Do Disney outposts in Shanghai, Tokyo and Hong Kong hold allure for U.S. visitors?

Walt Disney Co. has planted its biggest flag with the opening of a third resort destination in Asia.

The Shanghai Disney Resort, which opened in June, cost at least $5.5 billion and sprawls across almost 1,000 acres of former farmland. It joins a two-park Tokyo resort (owned and operated by Japan-based Oriental Land Co. with a license from Disney) and a Hong Kong resort that debuted in 2005.

At their openings, both California Adventure in Anaheim, which opened in 2001, and Hong Kong Disneyland were met with criticism — that the parks were smaller, with too few original attractions, and that they were done on the cheap.

Disney couldn’t afford the same reaction in Shanghai, so it upped the ante. The resort encompasses two hotels, a lake, a mall akin to Downtown Disney and even a theater where “The Lion King” is performed nightly in Mandarin.

Shanghai Disneyland itself is huge, much bigger than any of Disney’s other castle-themed parks. The castle alone is large enough to house a restaurant, a salon, a stage show, a walk-through attraction and a boat ride.


Disney also set out to embrace local culture, heritage and cuisine rather than place an exclusively American stamp on Chinese soil. But familiar icons also are present, such as Disney music, character parades and partners such as Wolfgang Puck and Lego.

“Authentically Disney and distinctly Chinese,” Robert Iger, chairman and chief executive of Walt Disney Co., called the resort.

But are the Asian parks something American visitors should set their sights on?

What does a Californian encounter here?
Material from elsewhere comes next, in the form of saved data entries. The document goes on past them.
Calculated properties

Formula; Case; Functional; Distance from the most positive H to its bonded O atom [angstrom]; Zero-point energy [kJ/mol]; Coordination number of the Mn center
aqueous [MnCl(OH)(H2O)4]⁺; octahedral, quintet; B3LYP-D4/C-PCM with no outer waters; 0.972; 296.3; 6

First-principles data

Crystal	Case	Theory	Remark	Result
non-crystalline In-Zn oxide of metal composition In:Zn = 1:3	Zn atom (bonded to 5 O; 2.67 Å from the defect) at interstitial H (charge -1; as H on metal; nearest metals Zn at 1.7 Å, Zn at 1.7 Å, Zn at 2.5 Å, Zn at 2.7 Å and Zn at 2.8 Å)	r²SCAN	not checked against measurements; a learned potential made the glass; usually not the lowest form at this charge; without the cell's charged background, about 0.2 eV higher per unit of positive charge; with the core hole its sign may differ	initial-state Zn 1s core-level binding energy shift relative to the Zn average in the defect-free film -0.16 eV; defect-induced initial-state shift in the Zn 1s binding energy of the same atom 0.02 eV
gaseous CH4	name: methane	B2GP-PLYP-D3(BJ)//ωB97X-D3(BJ)	-	IP_vert 14.24 eV; adiabatic ionization energy 12.48 eV
Mo_Ir defect 0.6 Å beneath the Si-terminated (011) surface of IrSi	lattice parameters b < a < c	BEEF-vdW on rescaled rev-vdW-DF2 geometries	the same calculation in rev-vdW-DF2 missed its lab check on pure metals	ΔE_sub (Mo from Mo(s), Ir to Ir(s)) 1.65 eV; E_segr from a like site at 3.5 Å depth to this site (negative if exothermic) 0.31 eV
amorphous oxide with a metal composition of In:Ga:Zn = 2:1:2	O atom (neighbours Ga at 1.83 Å (which has 4 O), Ga at 1.95 Å (5 O), In at 2.21 Å (6 O); 3.92 Å from the defect) at an O vacancy (charge 0; the missing O was bonded to 2 In, 1 Ga and 1 Zn; nearest metals Zn at 1.5 Å, In at 1.9 Å, Ga at 2.5 Å, In at 2.6 Å and Zn at 3.1 Å)	HSE06 on r2SCAN geometries	such values missed their lab check; a learned potential made the glass; the sign means little, as η is near 1	¹⁷O QCC (C_Q) 4.35 MHz; η (EFG) 0.99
Simulation summary

1. bare Ru(0001) versus amorphous HfO2 with 6.7 OH per nm², initial uptake of HfCl4 after the inhibitor iodoethane (100 Pa; a full layer wherever it stays), precursor at 10 Pa: transition-state theory on r2SCAN+rVV10 (no better than guessing on published processes) (remark: this method missed its lab check on sticking probabilities; first steps on ideal surfaces, not a film's selectivity; one patch of a glass that a learned potential made; this approach missed its lab check on selectivity; uptake on HfO2 may be too high; uptake on Ru(0001) may be too high) log10 of the uptake selectivity for Ru(0001) over HfO₂ (ratio of rates) at 150 °C -10.1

{"compound": "Zr₅Sn₃P", "space_group": "P6₃/mcm, no. 193", "system": "lead at the tin position, 1 out of 12", "method": "DFT (PBEsol)", "energy of substitution [eV]": 0.76}
{"compound": "ordered InAs₀.₄Sb₀.₆", "space_group": "Cm, no. 8", "system": "selenium at the antimony position (site 2 of 3), 1 out of 9", "method": "DFT (r2SCAN)", "remark": "doubtful", "energy of substitution [eV]": -0.51}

For those of us who don’t speak Japanese or Mandarin, are language obstacles difficult? Are there cultural hurdles? How do the costs compare with, say, a trip to Walt Disney World in Orlando, Fla.?

Most important — for those of us who grew up with Disneyland in our backyard — how much overlap is there at these parks with what’s just down the road in Anaheim?

With airfare bargains from LAX to Tokyo, Hong Kong and (especially) Shanghai increasingly common, in September I took advantage of a last-minute air deal to find out.


At Shanghai Disneyland, the most technologically advanced Disney theme park in the world, attractions dazzled, shows amused and mimed interactions with fellow visitors cheered my soul.

And then there was the roller coaster that inspired a moment of panic: I forgot to latch my seat belt.

In fact, there are no seat belts for the E-ticket thriller Tron Lightcycle Power Run.

Instead, the blue lightcycle I sat atop had a brace that hugged my back, easing me forward into a racing position. Before I knew it the train of lightcycles was vaulting off its launch pad, up a hill at 60 mph and into an elegant arc around the crowd below.

The ride then coiled inside a darkened building where competing yellow lightcycles appeared to speed toward us, before crashing.

From the front row, crouched forward, and with no one to block my view, the effect was particularly disorienting. It wasn’t until climbing off two minutes later that I could reconcile how the seat’s design kept me safely cocooned, sans seat belt.

It was my first adventure at Shanghai Disneyland and I exited with knees trembling.

If “Tron” the movie and its sequel never quite lived up to their promise, leave it to the Mouse House to resurrect a dated relic and convert it into a ride that will be too aggressive for some visitors and catnip to others.

I’m a stranger in a strange Disney land. And I love being the outsider.

Plant me firmly in that second camp.

Tron the ride is one of several attractions at Shanghai Disneyland found at no other Disney theme park. And several other attractions we know and love from the parks in Anaheim and Orlando, Fla., are gussied up with new technology. Such durable classics as Peter Pan and Grizzly River Run (renamed Roaring Rapids here) have been enhanced.

What die-hard who grew up with Disneyland nearby wouldn’t be a bit jealous?

As I rode the Metro in from Pudong, on Shanghai’s east bank, where spanking-new skyscrapers kiss the clouds, the journey evolved from one jammed with commuters to another where kids beamed and tugged at parents’ sleeves.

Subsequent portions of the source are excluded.